Nirupama Subramanian

"Its role will provide more security"


  • Pakistan seeking full membership status in the Shanghai Co-operation Organisation
  • Pakistan's geo-strategic location highlighted
  • China invited to transport oil from West Asia through Pakistan

    ISLAMABAD: President Pervez Musharraf has said China's observer status at the South Asian Association for Regional Cooperation will strengthen the grouping and provide more "peace and security" in the region.

    "We are very happy and proud that China has got an observer status in SAARC. Very importantly and significantly a very well deserved observer status because I think with China's participation in SAARC, it will give a big boost to regional cooperation within SAARC, which at the moment unfortunately has not been the case because of conflict within the region and conflict between the two larger members of SAARC that is India and Pakistan," the Pakistan President told scholars at the Shanghai Institute of International Relations.

    General Musharraf is in China for the sixth summit of the Shanghai Cooperation Organisation, an inter-government group that brings together China, Russia, Uzbekistan, Tajikistan, Kazhakstan and Kyrgyzstan.

    Pakistan is an observer at the SCO along with India, Iran and Mongolia.

    "With China's participation in SAARC there will be peace and security and more development, more cooperation and more serious interaction. Therefore we see China's participation in SAARC as a very welcome step which will give a boost to socio-economic interaction within SAARC," General Musharraf said in his SIIS address that was telecast on Pakistan Television.

    China obtained observer status in SAARC at the Dhaka summit in January 2006.

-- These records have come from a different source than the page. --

{"compound": "ordered Sc0.625Al0.375N", "space_group": "R-3m", "method": "PBEsol", "elastic tensor component C13 [GPa]": 96.82, "elastic tensor component C33 [GPa]": 490.2, "elastic tensor component C44 [GPa]": 145.8, "Hill-averaged Poisson ratio": 0.218}
{"compound": "ordered In0.2Ga0.4Al0.4P", "space_group": "I-4m2", "method": "PBEsol", "elastic tensor component C13 [GPa]": 61.29, "elastic tensor component C33 [GPa]": 122.8, "elastic tensor component C44 [GPa]": 57.29, "Hill-averaged Poisson ratio": 0.269, "theoretical Vickers hardness (H_v, empirical model) [GPa]": 6.747}
{"compound": "Pt5Ni3", "space_group": "P4/mmm", "method": "PBEsol", "elastic tensor component C13 [GPa]": 209.3, "elastic tensor component C33 [GPa]": 312.2, "elastic tensor component C44 [GPa]": 128.2, "highest spin magnetic moment among all atomic sites [μ_B]": 0.779, "Hill-averaged Poisson ratio": 0.330}
{"compound": "Fe6Pt3PdNi2", "space_group": "P4/mmm", "method": "PBEsol", "elastic tensor component C13 [GPa]": 160.3, "elastic tensor component C33 [GPa]": 322.8, "elastic tensor component C44 [GPa]": 131.7, "highest spin magnetic moment among all atomic sites [μ_B]": 2.877, "Hill-averaged Poisson ratio": 0.288}
{"compound": "Mn2AlO6", "space_group": "P-31m", "method": "PBEsol", "elastic tensor component C13 [GPa]": 142.8, "elastic tensor component C33 [GPa]": 315.6, "elastic tensor component C44 [GPa]": 129.6, "highest spin magnetic moment among all atomic sites [μ_B]": 2.174, "Hill-averaged Poisson ratio": 0.267, "longitudinal sound velocity v_l (polycrystalline) [km s⁻¹]": 8.909}
{"compound": "Ti3CrCN3", "space_group": "R3m", "method": "PBEsol", "elastic tensor component C13 [GPa]": 166.1, "elastic tensor component C33 [GPa]": 490.9, "elastic tensor component C44 [GPa]": 215.4, "highest spin magnetic moment among all atomic sites [μ_B]": 1.984, "Hill-averaged Poisson ratio": 0.219}
{"compound": "ordered CdSn0.5Si0.5P2", "space_group": "I-4", "method": "PBEsol", "elastic tensor component C13 [GPa]": 58.95, "elastic tensor component C33 [GPa]": 97.34, "elastic tensor component C44 [GPa]": 46.23, "Hill-averaged Poisson ratio": 0.297, "longitudinal sound velocity v_l (polycrystalline) [km s⁻¹]": 5.138, "v_t (polycrystal) [km s⁻¹]": 2.763}
{"compound": "Al2ScSi", "space_group": "I-4m2", "method": "PBEsol", "elastic tensor component C13 [GPa]": 43.89, "elastic tensor component C33 [GPa]": 200.0, "elastic tensor component C44 [GPa]": 83.95, "Hill-averaged Poisson ratio": 0.183, "longitudinal sound velocity v_l (polycrystalline) [km s⁻¹]": 7.868, "v_t (polycrystal) [km s⁻¹]": 4.902}
{"compound": "NbPo2H", "space_group": "R3m", "method": "rVV10", "elastic tensor component C13 [GPa]": 16.19, "elastic tensor component C33 [GPa]": 49.52, "elastic tensor component C44 [GPa]": 11.43, "Hill-averaged Poisson ratio": 0.276}
{"compound": "Co4CaAs2", "space_group": "P4_2/mnm", "method": "PBEsol", "elastic tensor component C13 [GPa]": 119.8, "elastic tensor component C33 [GPa]": 304.6, "elastic tensor component C44 [GPa]": 96.98, "highest spin magnetic moment among all atomic sites [μ_B]": 0.294, "Hill-averaged Poisson ratio": 0.276, "longitudinal sound velocity v_l (polycrystalline) [km s⁻¹]": 6.087}
{"compound": "Bi2PbS4", "space_group": "R-3m", "method": "rVV10", "elastic tensor component C13 [GPa]": 26.24, "elastic tensor component C33 [GPa]": 48.27, "elastic tensor component C44 [GPa]": 25.09, "Hill-averaged Poisson ratio": 0.258}
{"compound": "CuKTe", "space_group": "P-6m2", "method": "PBEsol", "elastic tensor component C13 [GPa]": 9.69, "elastic tensor component C33 [GPa]": 38.84, "elastic tensor component C44 [GPa]": 12.37, "Hill-averaged Poisson ratio": 0.249, "longitudinal sound velocity v_l (polycrystalline) [km s⁻¹]": 3.640, "v_t (polycrystal) [km s⁻¹]": 2.103}
{"compound": "AlCr5", "space_group": "P4/mmm", "method": "PBEsol", "remark": "doubtful", "elastic tensor component C13 [GPa]": 109.6, "elastic tensor component C33 [GPa]": 326.4, "elastic tensor component C44 [GPa]": 113.1, "highest spin magnetic moment among all atomic sites [μ_B]": 1.416, "Hill-averaged Poisson ratio": 0.234, "longitudinal sound velocity v_l (polycrystalline) [km s⁻¹]": 7.207}
{"compound": "Sr2TeH2", "space_group": "I4/mmm", "method": "PBEsol", "elastic tensor component C13 [GPa]": 23.24, "elastic tensor component C33 [GPa]": 53.56, "elastic tensor component C44 [GPa]": 22.58, "Hill-averaged Poisson ratio": 0.246, "longitudinal sound velocity v_l (polycrystalline) [km s⁻¹]": 3.906, "v_t (polycrystal) [km s⁻¹]": 2.267}
{"compound": "Ga2Sr3O6", "space_group": "I4/mmm", "method": "PBEsol", "elastic tensor component C13 [GPa]": 64.41, "elastic tensor component C33 [GPa]": 215.6, "elastic tensor component C44 [GPa]": 58.60, "Hill-averaged Poisson ratio": 0.298}
{"compound": "Fe5Co4", "space_group": "I4/mmm", "method": "PBEsol", "elastic tensor component C13 [GPa]": 176.6, "elastic tensor component C33 [GPa]": 303.0, "elastic tensor component C44 [GPa]": 147.1, "highest spin magnetic moment among all atomic sites [μ_B]": 2.706, "Hill-averaged Poisson ratio": 0.291, "longitudinal sound velocity v_l (polycrystalline) [km s⁻¹]": 6.450}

    General Musharraf, who is pushing hard for full membership of the SCO, has pitched Pakistan to audiences in China not just as an exclusively South Asian nation but as a country located at a strategic crossroads close to oil-producing regions in an energy-hungry world.

    At the SIIS, he highlighted Pakistan's "geo-strategic location as a regional hub" and its location "at the crossroads" of Central Asia, West Asia and South Asia and "in the vicinity of regions rich in natural resources and energy".

    President Musharraf presented the Gawadar Port in Balochistan, built with Chinese assistance, as the shortest route for oil-producing Central Asia to the Arabian Sea. He told his audience that the port could act as a regional hub.

    But his main invitation was to China to use Pakistan as a shortcut for transporting oil from West Asia through Gawadar. President Musharraf also offered to extend the proposed Iran-Pakistan-India pipeline to China. He spoke along the same lines in his address to the plenary session of the SCO summit on Thursday, according to reports in the Pakistan media.

    Addressing a group of Chinese businessmen separately, President Musharraf said a Free Trade Agreement between Pakistan and China was certain by the year-end. He proposed a rail link between the two countries running parallel to the Karakoram Highway that would facilitate greater trade between the countries.